Well, it’s a situation where X1X had significantly more bandwidth, compute, and memory capacity to work with. No additional optimization is needed to drive additional gains.

XSX has both compute and bandwidth advantages, but it could be bottlenecked by the amount of memory capacity available, depending on how the developers want to leverage the space available.

But then I would argue this is the difference between optimizing for 1 platform over the other, games on PS5 are optimized to use the full space available. So more buffers and more loading for PS5; Games optimized for XSX would ideally stick to under 10GB, I’m not necessarily sure if that means longer shaders to reduce the number of buffers, or SFS technologies to ensure you’re only loading textures you really need.
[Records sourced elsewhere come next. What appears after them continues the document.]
Ca2Ir4NiP3 (space group P-4m2) by HSE06 hybrid DFT → DOS near EF (about ±0.4 eV) 0.412 states/eV per atom
NbWSe2Te2 (space group Cm), Bi_{Se} (site 1 of 4), 6.25% Bi doping by rev-vdW-DF2 → DOS near EF (about ±0.4 eV) 0.572 states/eV per atom
Co3Ni3In2 (space group Fmmm) by DFT-LDA → DOS near EF (about ±0.4 eV) 1.371 states/eV per atom, spin polarization near the Fermi level -61.31 %, largest local magnetic moment (spin contribution) 1.365 Bohr magnetons
VMoO5 (space group P4/n), Au substituting for Mo, 1 in 4 by vdW-DF-cx → DOS near EF (about ±0.4 eV) 0.094 states/eV per atom, spin polarization near the Fermi level -5.55 %, total spin moment ms of the cell 0.984 Bohr magnetons, largest local magnetic moment (spin contribution) 0.475 Bohr magnetons
Ta3W2Mo (space group Pm), neutral V_{Ta} (next to 4 Mo, 4 Ta and 6 W), supercell size: 36 atoms by HSEsol → DOS near EF (about ±0.4 eV) 0.636 states/eV per atom
Cs2ZnCl4F (space group P4/mmm) by TM → DOS near EF (about ±0.4 eV) 1.580 states/eV per atom
Pd2In3 (space group P-3m1) by r2SCAN-L → DOS near EF (about ±0.4 eV) 0.288 states/eV per atom
Mo2C (space group I4/mcm) by MN15-L → DOS near EF (about ±0.4 eV) 0.578 states/eV per atom
Ca2ScAg3 (space group P4/mmm), Pd substituting for Ag (13-fold site), 8.33% Pd by HLE17 → DOS near EF (about ±0.4 eV) 0.860 states/eV per atom
Fe13Ge3 (space group Pm-3m), Zn_{Ge}, substituted fraction x = 1/6 by DFT (PBEsol) → DOS near EF (about ±0.4 eV) 0.968 states/eV per atom, spin polarization near the Fermi level -7.81 %, total spin moment ms of the cell 51.39 Bohr magnetons, largest local magnetic moment (spin contribution) 2.448 Bohr magnetons
VNbO4 (space group Pmma), neutral V interstitial, 24-atom cell by HSE06 hybrid DFT → DOS near EF (about ±0.4 eV) 0.111 states/eV per atom, spin polarization near the Fermi level 17.94 %, total spin moment ms of the cell 11.8 Bohr magnetons, largest local magnetic moment (spin contribution) 2.256 Bohr magnetons
Nb3CN2 (space group P21) by r2SCAN+SOC → DOS near EF (about ±0.4 eV) 0.336 states/eV per atom
ordered BaMg1.5Zn0.5 (space group R-3m), neutral O_{i}, supercell size: 24 atoms by r2SCAN meta-GGA → DOS near EF (about ±0.4 eV) 0.772 states/eV per atom
Y6RuIn2 (space group P31m) by HSE06 hybrid DFT (remark: doubtful: the cell's symmetry or starting geometry may have kept it from a lower structure) → DOS near EF (about ±0.4 eV) 0.890 states/eV per atom
ZrMo2VS8 (space group Imm2), In_{Mo}, substituted fraction x = 1/4 by rVV10 → DOS near EF (about ±0.4 eV) 0.551 states/eV per atom, spin polarization near the Fermi level 22.94 %, total spin moment ms of the cell 2.274 Bohr magnetons, largest local magnetic moment (spin contribution) 0.942 Bohr magnetons
Sr2MgCu3As4 (space group P-4m2), Al_{As} (site 2 of 3), substituted fraction x = 1/16 by vdW-DF-cx → DOS near EF (about ±0.4 eV) 0.189 states/eV per atom
2H-NbSe2, Al_{Nb}, substituted fraction x = 1/8 by N12 (remark: doubtful: the cells may differ in a second way, such as a distortion that only some of them made, so their differences needn't come from the stated change) → DOS near EF (about ±0.4 eV) 0.687 states/eV per atom
NbRu2NiAl2 (space group Amm2), Ga substituting for Al (next to 4 Al, 2 Nb, 4 Ni and 4 Ru), 12.5% Ga by r2SCAN meta-GGA → DOS near EF (about ±0.4 eV) 0.531 states/eV per atom
MgIr2Sn2 (space group Pmmn), neutral V_{Ir} (8-fold site), supercell size: 30 atoms by HISS → DOS near EF (about ±0.4 eV) 0.273 states/eV per atom
V3S4 (space group P63/m), Br_{S} (4-fold site), 6.25% Br doping by AM05 → DOS near EF (about ±0.4 eV) 0.551 states/eV per atom
Sc4PtAu3 (space group Pmmm), neutral Sc vacancy (next to 8 Au), 32-atom cell by BEEF-vdW → DOS near EF (about ±0.4 eV) 0.772 states/eV per atom
Nb4TaIr11 (space group Ama2), far pair by DFT-LDA → DOS near EF (about ±0.4 eV) 0.525 states/eV per atom
Ir2Cu3Al5 (space group C2/m), neutral Al_{Ir}, supercell size: 30 atoms by r2SCAN+D3(BJ) → DOS near EF (about ±0.4 eV) 0.254 states/eV per atom
LaAgZn2 (space group Fm-3m) by r2SCAN+rVV10+SOC → DOS near EF (about ±0.4 eV) 0.422 states/eV per atom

Their market position determines which way you will build the game. If XSX can achieve parity why push further? The optimization could require something else entirely and the costs could be massive.
 
What's the limiting factor on 'signal noise issues' and how do other setups with higher BW deal with it?
I think this could be in relation to integrity mixed calls from cpu and gpu to various parts of the memory. Cpu would typically be calling the slower pool, GPU the faster. Symmetrical pool of memory would likely be much easier to handle higher speeds.
 
But the quote says it was in relation to unified memory.

"When we talked to the system team there were a lot of issues around the complexity of signal integrity and what-not. As you know, with the Xbox One X, we went with the 384[-bit interface] but at these incredible speeds - 14gbps with the GDDR6 - we've pushed as hard as we could and we felt that 320 was a good compromise in terms of achieving as high performance as we could while at the same time building the system that would actually work"

14gbps GDDR6 introduced signal issues that warranted a more complex memory solution. PS5's GGDR6 is 14gbps - 256 bit bus is what enables this? So above 320, your GDDR6 @ 14gbps is 'unstable'? What do GPUs do about this for higher BW than XBSX?